Page MenuHomeSoftware Heritage

web app: return (best-guess) Content-Type on /content/raw/ to ease in-browser rendering
Closed, MigratedEdits Locked

Description

When viewing HTML contents under the /content/raw/ endpoint of the web app, we currently return text/plain as MIME type in the HTTP response. See, e.g.:

$ curl -s --head https://archive.softwareheritage.org/browse/content/sha256:1d727fc911579e5ec2d6cd463189cdb76bf7ef6c8f487f1a0701a1ec06aabdf1/raw/ | grep -i Content-Type
Content-Type: text/plain

This means we currently have no way of allowing users to render HTML pages in-browser, short of downloading them and open them locally --- which is not very practical.
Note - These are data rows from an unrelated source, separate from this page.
According to scalar-relativistic Hartree-Fock, an isolated Ca⁰–Sn⁰ atom pair (lowest-energy state found, separate α and β spatial orbitals) (remark: unlike r2SCAN's) has an excess of α over β electrons at an interatomic distance of 0.9 Å of 2 and an excess of α over β electrons at an interatomic distance of 1.8 Å of 2.
At the scalar-relativistic r2SCAN level, an isolated pair of neutral Zn and Sn atoms (lowest electronic state found, spin-unrestricted) shows an excess of α over β electrons at an interatomic distance of 1.4 Å of 2, an excess of α over β electrons at an interatomic distance of 1.5 Å of 2, an excess of α over β electrons at an interatomic distance of 1.6 Å of 2, an excess of α over β electrons at an interatomic distance of 1.8 Å of 2, an excess of α over β electrons at an interatomic distance of 2 Å of 2 and an excess of α over β electrons at an interatomic distance of 2.2 Å of 2.
According to scalar-relativistic r2SCAN, an isolated Sr⁰–Tl⁰ atom pair (lowest-energy state found, separate α and β spatial orbitals) has an excess of α over β electrons at an interatomic distance of 0.35 Å of 1, an excess of α over β electrons at an interatomic distance of 0.4 Å of 3, an excess of α over β electrons at an interatomic distance of 0.45 Å of 5, an excess of α over β electrons at an interatomic distance of 0.5 Å of 5, an excess of α over β electrons at an interatomic distance of 0.6 Å of 5 and an excess of α over β electrons at an interatomic distance of 0.7 Å of 1.
According to scalar-relativistic CCSD(T), an isolated Be⁰–Ca⁰ atom pair (lowest-energy state found, separate α and β spatial orbitals) (remark: unlike r2SCAN's) has an excess of α over β electrons at an interatomic distance of 0.125 Å of 2 and an excess of α over β electrons at an interatomic distance of 2.4 Å of 0.00.
At the scalar-relativistic r2SCAN level, an isolated He⁰–Nb⁰ atom pair (lowest-energy state found, separate α and β spatial orbitals) shows an excess of α over β electrons at an interatomic distance of 2.2 Å of 5.
At the scalar-relativistic r2SCAN level, an isolated Ne⁰–In⁰ atom pair (lowest-energy state found, separate α and β spatial orbitals) shows an excess of α over β electrons at an interatomic distance of 1.1 Å of 1, an excess of α over β electrons at an interatomic distance of 1.2 Å of 1, an excess of α over β electrons at an interatomic distance of 1.3 Å of 1, an excess of α over β electrons at an interatomic distance of 1.4 Å of 1, an excess of α over β electrons at an interatomic distance of 1.5 Å of 1 and an excess of α over β electrons at an interatomic distance of 1.6 Å of 1.
According to scalar-relativistic r2SCAN, an isolated pair of neutral Ti atoms (lowest electronic state found, spin-unrestricted) has an excess of α over β electrons at an interatomic distance of 0.2 Å of 0.00, an excess of α over β electrons at an interatomic distance of 0.25 Å of 0.00, an excess of α over β electrons at an interatomic distance of 0.3 Å of 0.00, an excess of α over β electrons at an interatomic distance of 0.35 Å of 0.00, an excess of α over β electrons at an interatomic distance of 0.4 Å of 0.00 and an excess of α over β electrons at an interatomic distance of 0.45 Å of 0.00.
At the scalar-relativistic r2SCAN level, an isolated Ti⁰–Cs⁰ atom pair (lowest-energy state found, separate α and β spatial orbitals) shows an excess of α over β electrons at an interatomic distance of 0.3 Å of 1, an excess of α over β electrons at an interatomic distance of 0.35 Å of 3, an excess of α over β electrons at an interatomic distance of 0.45 Å of 3, an excess of α over β electrons at an interatomic distance of 0.5 Å of 3, an excess of α over β electrons at an interatomic distance of 0.6 Å of 3 and an excess of α over β electrons at an interatomic distance of 0.7 Å of 1.
According to scalar-relativistic r2SCAN, an isolated Rh⁰–Hg⁰ atom pair (lowest-energy state found, separate α and β spatial orbitals) has an excess of α over β electrons at an interatomic distance of 1 Å of 1, an excess of α over β electrons at an interatomic distance of 1.1 Å of 5, an excess of α over β electrons at an interatomic distance of 1.4 Å of 1, an excess of α over β electrons at an interatomic distance of 1.5 Å of 1, an excess of α over β electrons at an interatomic distance of 1.6 Å of 1 and an excess of α over β electrons at an interatomic distance of 1.8 Å of 1.
According to scalar-relativistic Hartree-Fock, an isolated Na⁰–Ge⁰ atom pair (lowest-energy state found, separate α and β spatial orbitals) (remark: unlike r2SCAN's) has an excess of α over β electrons at an interatomic distance of 1.1 Å of 3 and an excess of α over β electrons at an interatomic distance of 1.2 Å of 3.
At the scalar-relativistic r2SCAN level, a neutral gas-phase I atom (lowest-energy UKS solution found) shows a net number of unpaired spins of 1 and a highest occupied orbital energy of -7.00 eV.
At the scalar-relativistic r2SCAN level, an isolated H⁰–Zr⁰ atom pair (lowest-energy state found, separate α and β spatial orbitals) shows an excess of α over β electrons at an interatomic distance of 0.25 Å of 5, an excess of α over β electrons at an interatomic distance of 0.3 Å of 5, an excess of α over β electrons at an interatomic distance of 0.35 Å of 5, an excess of α over β electrons at an interatomic distance of 0.4 Å of 5, an excess of α over β electrons at an interatomic distance of 0.45 Å of 3 and an excess of α over β electrons at an interatomic distance of 0.5 Å of 3.
At the scalar-relativistic MP2 level, an isolated pair of neutral Cu and W atoms (lowest electronic state found, spin-unrestricted) (remark: less sure, as one determinant describes the pair poorly; unlike r2SCAN's) shows an excess of α over β electrons at an interatomic distance of 1 Å of 5.
At the scalar-relativistic LDA level, an isolated Cd⁰–I⁰ atom pair (lowest-energy state found, separate α and β spatial orbitals) (remark: unlike r2SCAN's) shows an excess of α over β electrons at an interatomic distance of 0.8 Å of 1.
At the scalar-relativistic ωB97M-V level, an isolated V⁰–Nb⁰ atom pair (lowest-energy state found, separate α and β spatial orbitals) (remark: unlike r2SCAN's) shows an excess of α over β electrons at an interatomic distance of 1.5 Å of 0.00 and an excess of α over β electrons at an interatomic distance of 1.8 Å of 2.
According to scalar-relativistic CCSD(T), an isolated Mg⁰–S⁰ atom pair (lowest-energy state found, separate α and β spatial orbitals) (remark: unlike r2SCAN's) has an excess of α over β electrons at an interatomic distance of 0.125 Å of 2, an excess of α over β electrons at an interatomic distance of 0.15 Å of 2 and an excess of α over β electrons at an interatomic distance of 0.3 Å of 2.
According to scalar-relativistic CCSD(T), an isolated Sr⁰–Sn⁰ atom pair (lowest-energy state found, separate α and β spatial orbitals) (remark: unlike r2SCAN's) has an excess of α over β electrons at an interatomic distance of 0.7 Å of 0.00.
According to scalar-relativistic r2SCAN, an isolated pair of neutral B and La atoms (lowest electronic state found, spin-unrestricted) has an excess of α over β electrons at an interatomic distance of 0.6 Å of 2, an excess of α over β electrons at an interatomic distance of 0.7 Å of 0.00, an excess of α over β electrons at an interatomic distance of 0.8 Å of 0.00, an excess of α over β electrons at an interatomic distance of 0.9 Å of 0.00, an excess of α over β electrons at an interatomic distance of 1 Å of 0.00 and an excess of α over β electrons at an interatomic distance of 1.1 Å of 0.00.
According to scalar-relativistic LDA, an isolated P⁰–Ba⁰ atom pair (lowest-energy state found, separate α and β spatial orbitals) (remark: unlike r2SCAN's) has an excess of α over β electrons at an interatomic distance of 0.25 Å of 5, an excess of α over β electrons at an interatomic distance of 0.45 Å of 1 and an excess of α over β electrons at an interatomic distance of 1 Å of 1.
At the scalar-relativistic r2SCAN level, a single gas-phase pair of neutral Ca atoms (lowest-energy state found, separate α and β spatial orbitals) shows an excess of α over β electrons at an interatomic distance of 0.2 Å of 2, an excess of α over β electrons at an interatomic distance of 0.25 Å of 2, an excess of α over β electrons at an interatomic distance of 0.3 Å of 0.00, an excess of α over β electrons at an interatomic distance of 0.35 Å of 2, an excess of α over β electrons at an interatomic distance of 0.4 Å of 2 and an excess of α over β electrons at an interatomic distance of 0.45 Å of 2.
According to scalar-relativistic r2SCAN, a free neutral Fe atom (lowest spin-unrestricted state found) has a net number of unpaired spins of 4 and a highest occupied orbital energy of -4.53 eV.
According to scalar-relativistic r2SCAN, an isolated He⁰–Rh⁰ atom pair (lowest-energy state found, separate α and β spatial orbitals) has an excess of α over β electrons at an interatomic distance of 2.4 Å of 3, an excess of α over β electrons at an interatomic distance of 2.6 Å of 3 and an excess of α over β electrons at an interatomic distance of 2.8 Å of 3.
At the scalar-relativistic ωB97M-V level, an isolated B⁰–In⁰ atom pair (lowest-energy state found, separate α and β spatial orbitals) (remark: unlike r2SCAN's) shows an excess of α over β electrons at an interatomic distance of 0.35 Å of 0.00.
According to scalar-relativistic r2SCAN, an isolated Xe⁰–Ba⁰ atom pair (lowest-energy state found, separate α and β spatial orbitals) (remark: spin-contaminated, so the true ground state's may differ) has an excess of α over β electrons at an interatomic distance of 0.8 Å of 0.00.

Rendering the HTML within the webapp is not terribly safe, so that's probably out of question.

On the other hand, returning a best-guess Content-Type when browsing content via /content/raw might be an option?
And probably we can just reuse the libmagic-detected MIME type that we already use for other purposes?

(thanks to Konrad Hinsen for this feature request)

Event Timeline

zack triaged this task as Wishlist priority.Aug 25 2018, 4:23 PM
zack created this task.
anlambert claimed this task.
anlambert added a subscriber: anlambert.

Closing this as from my point of view, the browse/content/raw endpoint should only have text/plain or application/octet-stream content type.

Every code hosting solution like GitHub or GitLab is proceeding like this so the current behavior is the right one.

All specific content rendering should be handlled in the browse/content endpoint instead.